Now, looking at Peter at 2, Rich is working a (basically) 9 to 5 job. He also tutors several nights a week and teaches one night a week. I'm the one that is with the boys a majority of the time. Peter has to share attention with Teddy because he's not an only child. I'm not pregnant, so there is no one new in the household. We had to put Tai to sleep last year, so the only pet is Lemon. We're in a new apartment, a townhome. He gets to run up and down stairs all day. Because of the hecticness of our lives, he doesn't have the same amount of computer time that Teddy did. He's been interacting with kids his own age since he was a baby - first at Story Time at our local library, then at PDO two days a week from the time he was 1. He still gets read to every night, but he has to share picking books with his brother. And sometimes, his brother reads to him so he's got another voice to learn reading from. He's been in his toddler bed since right before his 2nd birthday.
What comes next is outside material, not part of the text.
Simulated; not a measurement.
{"material": "amorphous SiO₂/largely crystalline HfO₂ with an oxide layer of 50% Ca and 50% U", "family": "dipole layers between amorphous silica and largely crystalline hafnia", "design": {"dopant": "U", "codopant": "Ca", "share": 50}, "added_cations_1e14_per_cm2": {"Ca": 3.63, "U": 3.63}, "method": "Learned potentials made this structure. NEP89 quenched the two films, and PET-MAD relaxed them, and then, with every mass set to 25 u, melted the middle of the stack at 5000 K, held it at 3200 K for 4.5 ps, cooled it to 1400 K in 9 ps and then to 100 K, and relaxed it. r²SCAN at 500 eV (PAW, Γ point, dipole correction) then relaxed it for up to 12 steps, towards 0.12 eV/Å. Atoms tagged 0 stayed where the potentials put them, and those tagged 2 moved as one body. The undoped stacks' and crystalline oxides' values were calculated beforehand in the DFT code, with the same PAW files. A threshold shift is the vacuum step of a blank, which is the same stack with a layer of HfO₂, less this stack's.", "check_against_measurements": "This method missed its check: for six elements, differences between mean shifts were 0.32 V off, where 0.25 was allowed and predicting no change gives 0.44. That supports a large change's direction, and not its size. The other quantities are unchecked. No measured shift was compared for Ca. No measured shift was compared for U.", "limits": "There is no silicon channel, gate metal or fixed charge, and the layer was put at the interface by hand. The potentials have no explicit long-range electrostatics. PET-MAD's energies favour large dipoles more than r²SCAN's do, so it probably exaggerates differences between layers. The slab's free faces can set its gap. The melt's height is fixed by an assumed volume for each oxide, which the added thickness mostly repeats.", "note": "This is one small glass. Its step scatters from glass to glass by 0.6 to 1.2 V, depending on the layer, so only the mean of many is a prediction. A state's shares are as the DFT code divides it among the atoms, and another division would give other shares.", "zero_of_the_shifts": "The blank only adds HfO₂ to HfO₂, which should shift nothing, yet its vacuum step lies 0.26 ± 0.05 V from that of the stack with no layer, for an unknown cause. So the zero of these shifts is unsure by about that much, and those from the blank were mostly more negative than the measured ones.", "threshold_shift_of_all_cells_V": {"mean": -0.321, "standard_error": 0.074, "cells": 124, "mean_from_the_stack_with_no_layer": -0.041}, "r2SCAN": {"vacuum_step_hafnia_less_silica_eV": -1.199, "slab_gap_eV": 1.484, "highest_filled_state_shares": {"O": 0.95, "Si": 0.0, "Hf": 0.04, "Ca": 0.0, "U": 0.0}, "lowest_empty_state_shares": {"O": 0.11, "Si": 0.0, "Hf": 0.0, "Ca": 0.0, "U": 0.89}, "threshold_shift_V": -0.301, "largest_force_left_eV_per_angstrom": 0.115, "dopants": {"Ca": {"effective_coordination_number": 5.16, "oxygen_bond_angstrom": 2.359, "share_of_its_oxygens_on_Si": 0.35, "share_of_its_oxygens_on_Hf": 0.61}, "U": {"effective_coordination_number": 4.18, "oxygen_bond_angstrom": 1.986, "share_of_its_oxygens_on_Si": 0.31, "share_of_its_oxygens_on_Hf": 0.38}}, "Si_O_Si_bridges": 40, "oxygens_on_one_Si": 16, "O_O_bonds": 0}, "structure_from_the_learned_potentials": {"cell_angstrom": [10.5, 10.5, 30.0], "elements": "O Si O O O O Si O O O Si O O O Si O O Si O Si O Si O O O Si O Si Si O Si Si O O O O Si O O O O O Si O O O O O Si Si Si Si O O O O O O O O Si O O Si Si Si O O Si O Si O O Hf O Hf Hf Hf Hf O Hf O Hf Hf O O Hf O Hf O Hf O Hf O O Hf O O O Hf O Hf O O O O O O O O O O Hf O O O O O O O O O O O Hf Hf Hf O Hf O O Hf O O O O Hf O Hf O Hf O O O Ca U O U O O O U O O O Ca O Ca O U O O Ca O O O O O", "tags": "010100001001101001000101011101000010001111011110110101011011111010010011112211221221121212112222111112212221122121222111122212211112121112222121111111111111111111111111", "positions_angstrom": [[2.121, 7.28, 5.472], [6.553, 8.682, 10.156], [10.264, 1.556, 8.207], [3.847, 9.046, 14.566], [2.691, 8.242, 7.961], [8.355, 8.876, 7.026], [4.831, 10.38, 6.356], [0.05, 10.174, 6.246], [4.2, 0.363, 12.634], [6.27, 8.581, 8.594], [0.687, 0.964, 6.983], [9.974, 9.455, 12.23], [1.361, 2.381, 10.158], [10.127, 7.461, 5.843], [0.821, 6.075, 11.388], [0.096, 8.623, 8.259], [5.405, 4.219, 6.622], [6.093, 5.665, 10.25], [1.073, 3.748, 7.812], [0.381, 2.865, 8.966], [3.674, 9.359, 5.777], [8.839, 4.493, 10.818], [3.021, 3.514, 5.949], [8.588, 2.1, 14.424], [0.8, 4.905, 5.488], [5.062, 5.643, 13.014], [1.031, 2.478, 17.279], [3.208, 1.355, 13.552], [0.868, 6.426, 6.056], [5.175, 5.122, 11.48], [1.425, 3.586, 6.236], [3.498, 0.993, 8.578], [4.831, 1.484, 5.882], [4.603, 10.494, 7.948], [5.386, 9.49, 10.955], [6.742, 6.724, 6.865], [9.913, 8.779, 6.797], [4.023, 2.496, 8.18], [3.575, 0.829, 10.15], [2.752, 9.073, 11.277], [8.298, 1.009, 12.054], [4.16, 2.158, 14.529], [6.857, 8.356, 7.108], [8.414, 3.638, 12.141], [5.128, 7.255, 13.052], [9.689, 3.657, 9.721], [6.186, 4.99, 14.015], [1.055, 6.288, 7.674], [2.361, 3.302, 17.51], [8.964, 2.267, 12.817], [1.317, 7.613, 8.564], [7.348, 1.476, 15.419], [0.813, 2.128, 5.834], [7.436, 9.131, 12.914], [2.126, 0.716, 7.726], [6.539, 7.158, 10.666], [3.018, 4.06, 16.231], [6.137, 9.443, 6.112], [7.942, 9.442, 10.429], [1.29, 6.99, 10.101], [3.888, 10.118, 11.162], [0.07, 2.396, 12.556], [0.519, 4.785, 14.838], [5.452, 5.758, 7.235], [8.532, 9.896, 11.883], [3.242, 7.932, 6.444], [4.287, 6.706, 6.628], [8.133, 4.987, 17.003], [4.372, 2.923, 6.637], [5.309, 5.519, 8.842], [1.336, 2.95, 11.685], [9.704, 5.809, 11.247], [2.268, 7.308, 18.674], [6.08, 3.325, 20.385], [2.587, 3.51, 22.507], [4.338, 4.924, 22.993], [2.736, 3.335, 20.426], [9.636, 3.226, 20.419], [4.337, 10.171, 23.006], [6.092, 6.036, 22.712], [6.082, 8.552, 20.414], [9.586, 3.506, 22.511], [0.837, 4.921, 22.993], [2.614, 8.542, 20.32], [9.45, 1.867, 18.821], [2.587, 0.784, 22.71], [9.531, 8.504, 20.404], [4.336, 8.797, 24.478], [0.63, 0.597, 18.998], [7.834, 3.548, 24.466], [4.909, 3.829, 15.25], [4.265, 4.632, 20.826], [9.588, 2.255, 24.095], [2.587, 8.758, 22.523], [4.334, 3.552, 24.464], [0.838, 10.169, 23.006], [6.093, 1.907, 18.827], [6.908, 7.151, 17.952], [4.326, 2.056, 20.688], [0.82, 6.031, 19.337], [3.858, 0.03, 16.911], [7.839, 4.922, 22.996], [0.837, 6.356, 24.524], [6.073, 9.877, 18.892], [4.338, 1.113, 24.523], [6.085, 3.511, 22.509], [6.085, 8.759, 22.523], [0.908, 4.664, 20.906], [7.977, 4.641, 20.87], [0.838, 1.112, 24.525], [0.84, 3.55, 24.464], [9.756, 4.56, 18.912], [2.588, 7.503, 24.102], [8.746, 7.24, 15.575], [7.843, 6.355, 24.526], [9.587, 0.778, 22.715], [6.09, 0.784, 22.712], [0.663, 9.944, 20.754], [1.009, 2.151, 20.302], [6.237, 8.172, 15.425], [0.839, 7.415, 20.796], [9.589, 6.034, 22.708], [9.586, 8.755, 22.521], [4.338, 6.357, 24.522], [7.968, 5.78, 19.071], [7.836, 10.169, 23.008], [6.088, 2.26, 24.093], [6.218, 4.738, 19.029], [4.433, 0.684, 19.148], [6.496, 2.778, 15.843], [7.824, 2.14, 20.649], [2.588, 2.26, 24.092], [7.834, 9.937, 20.858], [2.586, 6.036, 22.708], [9.392, 9.833, 18.836], [9.706, 7.134, 18.802], [7.738, 0.728, 19.16], [7.838, 1.11, 24.528], [9.589, 7.502, 24.102], [0.838, 8.797, 24.478], [6.089, 7.505, 24.104], [4.368, 9.926, 20.868], [7.833, 8.796, 24.48], [7.75, 7.36, 20.487], [1.383, 9.056, 12.934], [2.444, 9.576, 16.134], [0.767, 10.256, 17.078], [7.099, 6.37, 15.991], [8.111, 0.827, 16.707], [3.336, 2.388, 18.443], [1.278, 6.737, 12.82], [5.635, 9.176, 13.759], [4.418, 7.5, 20.174], [6.43, 0.397, 14.637], [5.366, 5.455, 16.483], [4.343, 5.963, 18.532], [1.144, 8.401, 15.272], [9.294, 9.17, 16.647], [2.605, 2.388, 12.471], [1.909, 5.933, 14.886], [7.459, 4.841, 10.083], [2.242, 4.547, 18.647], [9.447, 3.101, 16.842], [2.116, 0.435, 14.309], [3.134, 6.89, 15.821], [2.556, 10.167, 19.057], [3.726, 5.039, 13.775], [1.444, 4.56, 11.5]]}, "structure_after_r2SCAN": {"cell_angstrom": [10.5, 10.5, 30.0], "elements": "O Si O O O O Si O O O Si O O O Si O O Si O Si O Si O O O Si O Si Si O Si Si O O O O Si O O O O O Si O O O O O Si Si Si Si O O O O O O O O Si O O Si Si Si O O Si O Si O O Hf O Hf Hf Hf Hf O Hf O Hf Hf O O Hf O Hf O Hf O Hf O O Hf O O O Hf O Hf O O O O O O O O O O Hf O O O O O O O O O O O Hf Hf Hf O Hf O O Hf O O O O Hf O Hf O Hf O O O Ca U O U O O O U O O O Ca O Ca O U O O Ca O O O O O", "tags": "010100001001101001000101011101000010001111011110110101011011111010010011112211221221121212112222111112212221122121222111122212211112121112222121111111111111111111111111", "positions_angstrom": [[2.121, 7.28, 5.472], [6.712, 8.775, 10.11], [10.264, 1.556, 8.207], [4.156, 9.192, 14.548], [2.691, 8.242, 7.961], [8.355, 8.876, 7.026], [4.831, 10.38, 6.356], [0.05, 10.174, 6.246], [4.422, 0.544, 12.576], [6.27, 8.581, 8.594], [0.687, 0.964, 6.983], [10.241, 9.66, 11.916], [1.409, 2.408, 10.128], [10.127, 7.461, 5.843], [0.916, 6.14, 11.374], [0.096, 8.623, 8.259], [5.405, 4.219, 6.622], [6.176, 5.779, 10.188], [1.073, 3.748, 7.812], [0.381, 2.865, 8.966], [3.674, 9.359, 5.777], [8.906, 4.59, 10.782], [3.021, 3.514, 5.949], [8.81, 2.277, 14.372], [0.8, 4.905, 5.488], [5.305, 5.782, 12.97], [1.34, 2.676, 17.118], [3.412, 1.51, 13.484], [0.868, 6.426, 6.056], [5.241, 5.329, 11.429], [1.425, 3.586, 6.236], [3.498, 0.993, 8.578], [4.831, 1.484, 5.882], [4.603, 10.494, 7.948], [5.626, 9.654, 10.95], [6.742, 6.724, 6.865], [9.913, 8.779, 6.797], [4.023, 2.496, 8.18], [3.514, 0.71, 10.14], [3.168, 8.953, 11.569], [8.502, 1.154, 11.947], [4.339, 2.385, 14.419], [6.857, 8.356, 7.108], [8.5, 3.762, 12.119], [5.734, 7.313, 13.257], [9.722, 3.689, 9.719], [6.377, 4.878, 13.817], [1.055, 6.288, 7.674], [2.613, 3.599, 17.325], [9.118, 2.408, 12.753], [1.317, 7.613, 8.564], [7.577, 1.654, 15.355], [0.813, 2.128, 5.834], [7.736, 9.296, 12.804], [2.126, 0.716, 7.726], [6.695, 7.252, 10.623], [3.252, 4.332, 16.031], [6.137, 9.443, 6.112], [8.105, 9.557, 10.288], [1.371, 7.09, 10.117], [4.083, 10.149, 11.2], [0.22, 2.57, 12.545], [0.727, 5.106, 15.122], [5.452, 5.758, 7.235], [8.756, 10.052, 11.708], [3.242, 7.932, 6.444], [4.287, 6.706, 6.628], [8.4, 5.302, 16.713], [4.372, 2.923, 6.637], [5.309, 5.519, 8.842], [1.472, 3.047, 11.623], [9.803, 5.879, 11.213], [2.526, 7.714, 18.392], [6.367, 3.694, 20.139], [2.875, 3.896, 22.255], [4.625, 5.311, 22.741], [3.018, 3.704, 20.211], [9.916, 3.608, 20.162], [4.624, 10.558, 22.754], [6.379, 6.423, 22.461], [6.359, 8.931, 20.192], [9.874, 3.893, 22.259], [1.124, 5.308, 22.741], [2.88, 8.936, 20.079], [9.715, 2.256, 18.542], [2.874, 1.171, 22.458], [9.816, 8.883, 20.176], [4.624, 9.184, 24.226], [0.896, 0.987, 18.707], [8.121, 3.935, 24.214], [5.191, 3.967, 15.186], [4.532, 5.02, 20.547], [9.876, 2.642, 23.843], [2.874, 9.145, 22.271], [4.621, 3.939, 24.212], [1.126, 10.556, 22.754], [6.364, 2.269, 18.614], [7.303, 7.499, 17.553], [4.606, 2.424, 20.469], [1.094, 6.417, 19.086], [4.134, 0.372, 16.654], [8.127, 5.308, 22.744], [1.124, 6.743, 24.272], [6.34, 10.235, 18.663], [4.625, 1.5, 24.271], [6.372, 3.898, 22.257], [6.372, 9.146, 22.271], [1.188, 5.045, 20.65], [8.284, 5.035, 20.593], [1.125, 1.498, 24.273], [1.128, 3.937, 24.212], [10.055, 4.947, 18.633], [2.875, 7.89, 23.85], [8.985, 7.456, 15.18], [8.13, 6.742, 24.274], [9.874, 1.165, 22.463], [6.377, 1.171, 22.46], [0.992, 10.314, 20.497], [1.289, 2.529, 20.032], [6.656, 8.704, 15.363], [1.118, 7.781, 20.547], [9.876, 6.421, 22.456], [9.873, 9.142, 22.27], [4.625, 6.744, 24.27], [8.256, 6.127, 18.756], [8.123, 10.556, 22.756], [6.375, 2.646, 23.842], [6.502, 5.116, 18.777], [4.717, 1.049, 18.925], [6.738, 2.943, 15.843], [8.119, 2.524, 20.395], [2.876, 2.647, 23.84], [8.115, 10.303, 20.617], [2.874, 6.423, 22.456], [9.697, 10.216, 18.642], [10.011, 7.543, 18.495], [8.018, 1.091, 18.903], [8.125, 1.497, 24.276], [9.876, 7.889, 23.85], [1.125, 9.184, 24.226], [6.377, 7.892, 23.852], [4.612, 10.3, 20.619], [8.12, 9.183, 24.228], [8.018, 7.742, 20.144], [1.491, 9.139, 12.911], [2.748, 9.745, 16.111], [1.021, 10.484, 16.826], [7.351, 6.653, 15.64], [8.296, 0.935, 16.613], [3.673, 2.772, 18.22], [1.367, 6.782, 12.818], [5.923, 9.41, 13.677], [4.699, 7.89, 19.885], [6.655, 0.699, 14.432], [5.67, 5.748, 16.225], [4.606, 6.305, 18.295], [1.446, 8.467, 15.243], [9.512, 9.22, 16.613], [2.751, 2.488, 12.39], [2.196, 6.186, 14.873], [7.534, 4.939, 10.03], [2.459, 4.892, 18.381], [9.805, 3.522, 16.562], [2.365, 0.542, 14.268], [3.46, 7.085, 15.849], [2.835, 10.506, 18.739], [3.901, 5.379, 13.712], [1.582, 4.648, 11.409]]}, "run_times": ["melt and quench of 2 cells with the learned potential PET-MAD, 64 runs (168 atoms): 3,967 to 7,503 s each on 4 vCPUs (AMD EPYC).", "r²SCAN relaxation, 128 runs (168 atoms): 435 to 2,648 s each on 16 vCPUs (AMD EPYC, Intel Xeon).", "HSE06 single point, 4 runs (168 atoms): 721 to 2,052 s each on 16 vCPUs (AMD EPYC, Intel Xeon)."]}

16.451], [-2.594, 7.594, 18.15], [-1.595, 4.594, 18.056], [1.444, 5.698, 18.228], [-5.469, 6.606, 18.332], [-4.623, 3.629, 18.339], [0.316, 8.624, 18.335], [-0.612, 1.62, 18.142], [-3.544, 10.506, 18.173], [-1.709, 9.483, 20.145], [-0.681, 6.536, 20.079], [2.399, 7.623, 20.126], [-4.451, 8.592, 20.121], [-3.422, 5.606, 20.085], [-2.466, 2.732, 20.094], [0.29, 3.659, 20.064], [-6.602, 4.627, 20.124], [-2.581, 7.541, 22.045], [-1.575, 4.639, 22.02], [1.352, 5.593, 21.969], [-5.504, 6.583, 21.949], [-4.522, 3.659, 21.97], [0.369, 8.552, 21.954], [-0.604, 1.734, 22.05], [-3.558, 10.528, 22.039], [-1.612, 9.563, 23.868], [-0.543, 6.576, 23.874], [2.336, 7.528, 23.888], [-4.578, 8.526, 23.933], [-3.631, 5.623, 23.916], [-2.591, 2.674, 23.865], [0.458, 3.667, 23.928], [-6.453, 4.664, 23.925], [-2.463, 7.595, 25.762], [-1.6, 4.635, 25.686], [1.361, 5.706, 25.872], [-5.526, 6.611, 25.912], [-4.511, 3.582, 25.763], [0.369, 8.557, 25.662], [-0.673, 1.638, 25.789], [-3.562, 10.498, 25.851]]}}], "notes_on_the_results": {"notes": ["at electron barriers under 0.13 eV the Fermi level is inside r²SCAN's own conduction band, whose electrons may hold the barrier up", "in all of its cells the two crystals have mixed, so the interface isn't abrupt: the barrier there is that of the mixed layer found, and not of the contact's own crystal and face, and the interface energy includes the heat of that reaction, as far as this thin cell and short search let it go", "the search could add or remove atoms at the chemical potentials given, as if from a reservoir, and the interface energy includes what that gained; had the two crystals been their only source, with pure elements left over, the same cells would give 0.23 J/m², or less if those elements reacted in turn"]}, "run_times": ["structure search with the learned potential PET-MAD, 6 runs (117 to 173 atoms): 341 to 986 s each on 16 vCPUs (AMD EPYC, Intel Xeon).", "r²SCAN relaxation in our DFT code, 4 runs (140 to 173 atoms): 267 to 673 s each on 16 vCPUs (Intel Xeon).", "r²SCAN single point in our DFT code (140 atoms): 567 s on 16 vCPUs (AMD EPYC).", "r²SCAN single point in our DFT code (173 atoms): 148 s on 16 vCPUs (AMD EPYC).", "r²SCAN single point in our DFT code, 2 runs (167 to 173 atoms): 175 to 180 s each on 60 vCPUs (Intel Xeon)."]}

And their personalities are completely different. Teddy is my little thinker. He is content to sit and read, work on the computer, play his GBA. He has two modes - quiet and loud. Nothing in between. He's interested in the spoken word and wants to know why and how things work. He'll run around with his brother or his friends, playing pretend and being silly. But more often, he wants to just read or play on his GBA. He doesn't care for crafts much. He never tries to color inside the lines, and he never colors for long. A couple swipes of the crayon across the paper and he's done. But he loves to read any words that are on that paper. He constantly gives hugs and kisses. Very lovable. I don't think he's been shy a day in his life. When he gets sick, he gets whiny. And he loves to eat a wide variety of food.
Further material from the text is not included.